- PASSAGE SHOWN -
============================================================

It's been a week.
My store has gone corporate, which is supposed to mean nothing to me now that the changeover has happened, but it sure meant something in the lead-up. Sobeys required a full inventory, and it was supervised by what seemed like battalions of Head Office personnel.
The inventory was scheduled for Friday night at 6:00. If there's a worse time to hold an inventory, I can't imagine what it might be.
Like most grocery stores, our flyers run Saturday to Friday. Whenever possible, I try to start setting up the next ad on Wednesday or Thursday to save myself a brutal Friday night. In this case, I had little choice: the ad had to be fully set up before the inventory.
The grocery store freezes while inventory is taking place. Customers can still shop the store; a reading is done before and after to determine sales. But all stocking of shelves comes to a halt: you can't run the risk of something being counted twice or not counted at all.
I had to make Friday's warehouse order as small as possible--not an easy thing to do, when it has to last through your busiest day, Saturday, and well into Sunday afternoon. The reason this order had to be so small is simple: I had no guarantees when it would arrive. Normally it comes in around one in the afternoon, but it has shown up as late as seven in the evening on occasion. My problem: depending on its arrival time, it either had to be fully worked...or remain untouched until after the inventory was completed (in other words, Saturday morning)--so that I could "count" it by referring to the invoice rather than tearing it apart piece by piece.
As it turned out, the warehouse truck pulled in at four o'clock, which gave me nowhere near enough time to work even a small order. Especially since I was so far behind...
I mentioned that the inventory team counts the shelves. They leave the walk-in cooler and freezer to us...to me.
The dairy cooler presents few challenges: I can usually count it in less than an hour, all told. The freezer is a different story.
Before I tell you why, let me tell you this: I'm pretty good at my job. Not great, but pretty good. I can usually estimate sales on ad items with reasonable accuracy. Especially when it comes to dairy products. Rarely do I get "hung" with vast quantities of sale products come the end of an ad. When I do, though, it's almost invariably a frozen item.
I'm not sure why this is. But about every third ad, I'll find myself with six or eight weeks' worth of something. And occasionally, I really overestimate demand on a product and find myself waiting impatiently for the next time it's advertised.
So my freezer can get pretty jammed.
Having known this inventory was coming, my team was able to get quite a lot to shelf. Even better, we had worked together to "mark" the inventory in there so that my "counting" consisted of writing down what had already been counted (for the most part). Yet I was still in there over two hours. The temperature in my walk-in freezer averages 0 F or -18 C; add in the two fans and it feels considerably colder (my acutely developed temperature sense would suggest a windchill factor approaching -40...which is the same on either scale.)
It's cold, in other words.

============================================================

Using the passage on the grocery store inventory, answer each of the following briefly.
1. For what day and time was the inventory scheduled?
2. At what hour did the warehouse truck pull in?
3. What average temperature, in Fahrenheit and Celsius, is given for the walk-in freezer?

- COLLECTED MATERIAL -
============================================================

0.6667, 1.0, 0.0646], ["C", 0.8333, 0.3333, 0.0646], ["C", 0.0, 0.6667, 0.0646], ["C", 0.0, 0.1667, 0.0646], ["Si", 0.1667, 0.5, 0.1036], ["Si", 0.3333, 0.8333, 0.1036], ["Si", 0.1667, 1.0, 0.1036], ["Si", 0.3333, 0.3333, 0.1036], ["Si", 0.5, 0.6667, 0.1036], ["Si", 0.5, 0.1667, 0.1036], ["Si", 0.6667, 0.5, 0.1036], ["Si", 0.8333, 0.8333, 0.1036], ["Si", 0.6667, 1.0, 0.1036], ["Si", 0.8333, 0.3333, 0.1036], ["Si", 0.0, 0.6667, 0.1036], ["Si", 0.0, 0.1667, 0.1036], ["C", 0.1667, 0.6667, 0.1165], ["C", 0.3333, 0.0, 0.1165], ["C", 0.1667, 0.1667, 0.1165], ["C", 0.3333, 0.5, 0.1165], ["C", 0.5, 0.8333, 0.1165], ["C", 0.5, 0.3333, 0.1165], ["C", 0.6667, 0.6667, 0.1165], ["C", 0.8333, 0.0, 0.1165], ["C", 0.6667, 0.1667, 0.1165], ["C", 0.8333, 0.5, 0.1165], ["C", 0.0, 0.8333, 0.1165], ["C", 0.0, 0.3333, 0.1165], ["Si", 0.1667, 0.6667, 0.1553], ["Si", 0.3333, 0.0, 0.1553], ["Si", 0.1667, 0.1667, 0.1553], ["Si", 0.3333, 0.5, 0.1553], ["Si", 0.5, 0.8333, 0.1553], ["Si", 0.5, 0.3333, 0.1553], ["Si", 0.6667, 0.6667, 0.1553], ["Si", 0.8333, 0.0, 0.1553], ["Si", 0.6667, 0.1667, 0.1553], ["Si", 0.8333, 0.5, 0.1553], ["Si", 0.0, 0.8333, 0.1553], ["Si", 0.0, 0.3333, 0.1553], ["C", 1.0, 0.5, 0.1682], ["C", 0.1667, 0.8333, 0.1682], ["C", 0.0, 0.0, 0.1682], ["C", 0.1667, 0.3333, 0.1682], ["C", 0.3333, 0.6667, 0.1682], ["C", 0.3333, 0.1667, 0.1682], ["C", 0.5, 0.5, 0.1682], ["C", 0.6667, 0.8333, 0.1682], ["C", 0.5, 1.0, 0.1682], ["C", 0.6667, 0.3333, 0.1682], ["C", 0.8333, 0.6667, 0.1682], ["C", 0.8333, 0.1667, 0.1682], ["Si", 1.0, 0.5, 0.2071], ["Si", 0.1667, 0.8333, 0.2071], ["Si", 0.0, 0.0, 0.2071], ["Si", 0.1667, 0.3333, 0.2071], ["Si", 0.3333, 0.6667, 0.2071], ["Si", 0.3333, 0.1667, 0.2071], ["Si", 0.5, 0.5, 0.2071], ["Si", 0.6667, 0.8333, 0.2071], ["Si", 0.5, 1.0, 0.2071], ["Si", 0.6667, 0.3333, 0.2071], ["Si", 0.8333, 0.6667, 0.2071], ["Si", 0.8333, 0.1667, 0.2071], ["C", 0.1667, 0.6667, 0.2201], ["C", 0.3333, 0.0, 0.2201], ["C", 0.1667, 0.1667, 0.2201], ["C", 0.3333, 0.5, 0.2201], ["C", 0.5, 0.8333, 0.2201], ["C", 0.5, 0.3333, 0.2201], ["C", 0.6667, 0.6667, 0.2201], ["C", 0.8333, 0.0, 0.2201], ["C", 0.6667, 0.1667, 0.2201], ["C", 0.8333, 0.5, 0.2201], ["C", 0.0, 0.8333, 0.2201], ["C", 0.0, 0.3333, 0.2201], ["H", 0.1667, 0.6667, 0.2421], ["H", 0.3333, 0.0, 0.2421], ["H", 0.1667, 0.1667, 0.2421], ["H", 0.3333, 0.5, 0.2421], ["H", 0.5, 0.8333, 0.2421], ["H", 0.5, 0.3333, 0.2421], ["H", 0.6667, 0.6667, 0.2421], ["H", 0.8333, 0.0, 0.2421], ["H", 0.6667, 0.1667, 0.2421], ["H", 0.8333, 0.5, 0.2421], ["H", 0.0, 0.8333, 0.2421], ["H", 0.0, 0.3333, 0.2421], ["O", 0.7153, 0.2016, 0.7147], ["Tb", 0.3215, 0.4288, 0.6237], ["Sr", 0.5451, 0.1893, 0.681], ["Sr", 0.5758, 0.8715, 0.6892], ["O", 0.6192, 0.4058, 0.7123], ["O", 0.356, 0.1826, 0.7739], ["Sr", 0.0172, 0.783, 0.9369], ["O", 0.1437, 0.3188, 0.6553], ["O", 0.6815, 0.8449, 0.5978], ["O", 0.6519, 0.8429, 0.9651], ["Tb", 0.1646, 0.1739, 0.9369], ["O", 0.2007, 0.7705, 0.777], ["O", 0.6844, 0.3064, 0.596], ["O", 0.6962, 0.3602, 0.9692], ["Sr", 0.8484, 0.3516, 0.9385], ["Sr", 0.4201, 0.8639, 0.9417], ["Sr", 0.503, 0.3507, 0.8092], ["Tb", 0.0222, 0.6541, 0.6266], ["O", 0.6922, 0.4197, 0.7709], ["O", 0.0934, 0.6277, 0.6671], ["O", 0.3669, 0.2647, 0.9092], ["Sr", 0.4841, 0.822, 0.6256], ["Sr", 0.5646, 0.8487, 0.8662], ["O", 0.9886, 0.3265, 0.766], ["Tb", 0.9018, 0.8518, 0.6926], ["O", 0.4176, 0.9262, 0.8929], ["Sr", 0.7834, 0.1869, 0.8162], ["O", 0.9911, 0.487, 0.5989], ["O", 0.3194, 0.632, 0.5987], ["Sr", 0.2413, 0.5285, 0.8184], ["Sr", 0.3115, 0.0371, 0.6258], ["O", 0.5164, 0.0653, 0.967], ["O", 0.0155, 0.5242, 0.9665], ["Sr", 0.8648, 0.4887, 0.7139], ["O", 0.3427, 0.393, 0.841], ["Sr", 0.8725, 0.4415, 0.8719], ["O", 0.8037, 0.0364, 0.8496], ["O", 0.9927, 0.0077, 0.5986], ["Sr", 0.2136, 0.3227, 0.7544], ["O", 0.1261, 0.3146, 0.9017], ["Sr", 0.9584, 0.5247, 0.7832], ["O", 0.0011, 0.0, 0.9655], ["Sr", 0.0421, 0.0776, 0.8658], ["Sr", 0.4665, 0.1598, 0.8765], ["O", 0.0104, 0.7576, 0.7176], ["O", 0.0571, 0.6258, 0.8986], ["Sr", 0.1554, 0.9564, 0.7496], ["O", 0.2143, 0.9748, 0.8513], ["Tb", 0.2204, 0.8405, 0.6895], ["Sr", 0.1836, 0.5195, 0.9355], ["O", 0.0287, 0.0678, 0.725], ["O", 0.3576, 0.4278, 0.7136], ["Sr", 0.2146, 0.1872, 0.6864], ["Sr", 0.3571, 0.9744, 0.8107], ["O", 0.9715, 0.4438, 0.8277], ["O", 0.8016, 0.9539, 0.6598], ["Tb", 0.554, 0.5289, 0.6831], ["O", 0.4814, 0.4469, 0.9663], ["O", 0.5729, 0.1972, 0.8311], ["O", 0.3539, 0.6562, 0.9668], ["Sr", 0.6082, 0.6397, 0.9403], ["O", 0.158, 0.3297, 0.9654], ["O", 0.3406, 0.7503, 0.715], ["Tb", 0.8363, 0.8391, 0.6258], ["O", 0.5147, 0.5183, 0.5965], ["O", 0.6776, 0.7379, 0.7121], ["O", 0.5556, 0.009, 0.7672], ["O", 0.836, 0.1718, 0.9663], ["O", 0.0079, 0.9812, 0.9094], ["O", 0.4469, 0.3289, 0.6561], ["Tb", 0.5436, 0.2014, 0.7465], ["O", 0.4425, 0.6215, 0.6583], ["Tb", 0.508, 0.261, 0.9455], ["O", 0.1619, 0.8255, 0.5989], ["Sr", 0.5771, 0.5543, 0.7473], ["O", 0.6712, 0.3238, 0.9047], ["Sr", 0.9464, 0.2049, 0.6259], ["O", 0.7903, 0.6537, 0.659], ["O", 0.3394, 0.2164, 0.5969], ["O", 0.2062, 0.8382, 0.9658], ["Sr", 0.8307, 0.1106, 0.7417], ["Sr", 0.6471, 0.4501, 0.6232], ["O", 0.1412, 0.3224, 0.5957], ["Tb", 0.3837, 0.7729, 0.7581], ["O", 0.844, 0.6655, 0.5987], ["Sr", 0.8264, 0.0037, 0.9367], ["O", 0.8183, 0.668, 0.9647], ["O", 0.1035, 0.9327, 0.6636], ["O", 0.3527, 0.0661, 0.7154], ["O", 0.4209, 0.9462, 0.6627], ["O", 0.3066, 0.1504, 0.9672], ["Sr", 0.2276, 0.5227, 0.6862], ["O", 0.491, 0.0034, 0.5979], ["Tb", 0.3428, 0.4231, 0.8849], ["Tb", 0.2204, 0.7971, 0.871], ["O", 0.3449, 0.7641, 0.8389], ["O", 0.384, 0.5748, 0.7744], ["O", 0.4719, 0.6444, 0.8991]]}, "definitions": "The barrier for holes is the channel's valence edge less the insulator's, and that for electrons is the insulator's conduction edge less the channel's. By our own rule, the glass's valence edge passes over one filled level for every 20 anions, which in oxides usually puts it 0.2 to 0.7 eV under the highest, and with nitrogen can put it further. Its conduction edge passes over up to as many empty levels that are spread over fewer than ten atoms.", "run_times": ["r²SCAN and HSE06 on the channel's crystal in our DFT code (8 atoms): 8 s on 16 vCPUs (Intel Xeon).", "melt, quench and vibrations of the glass with PET-MAD, 6 runs (99 atoms): 1,376 to 3,976 s each on 4 vCPUs (AMD EPYC).", "r²SCAN relaxation of the glass in our DFT code, 6 runs (99 atoms): 229 to 599 s each on 16 vCPUs (Intel Xeon).", "levels of the glass in our DFT code, once with HSE06 and twice with dielectric-dependent PBE0, 6 runs (99 atoms): 344 to 666 s each on 16 vCPUs (Intel Xeon).", "melt and quench of the insulator on the channel with PET-MAD, 10 runs (266 atoms): 1,150 to 1,817 s each on 16 vCPUs (AMD EPYC).", "r²SCAN relaxation of the stack in our DFT code, 10 runs (362 atoms): 271 to 878 s each on 16 vCPUs (Intel Xeon)."]}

============================================================

- RESULT FOR THIS EXERCISE -
1. Friday night at 6:00
2. Four o'clock
3. 0 F or -18 C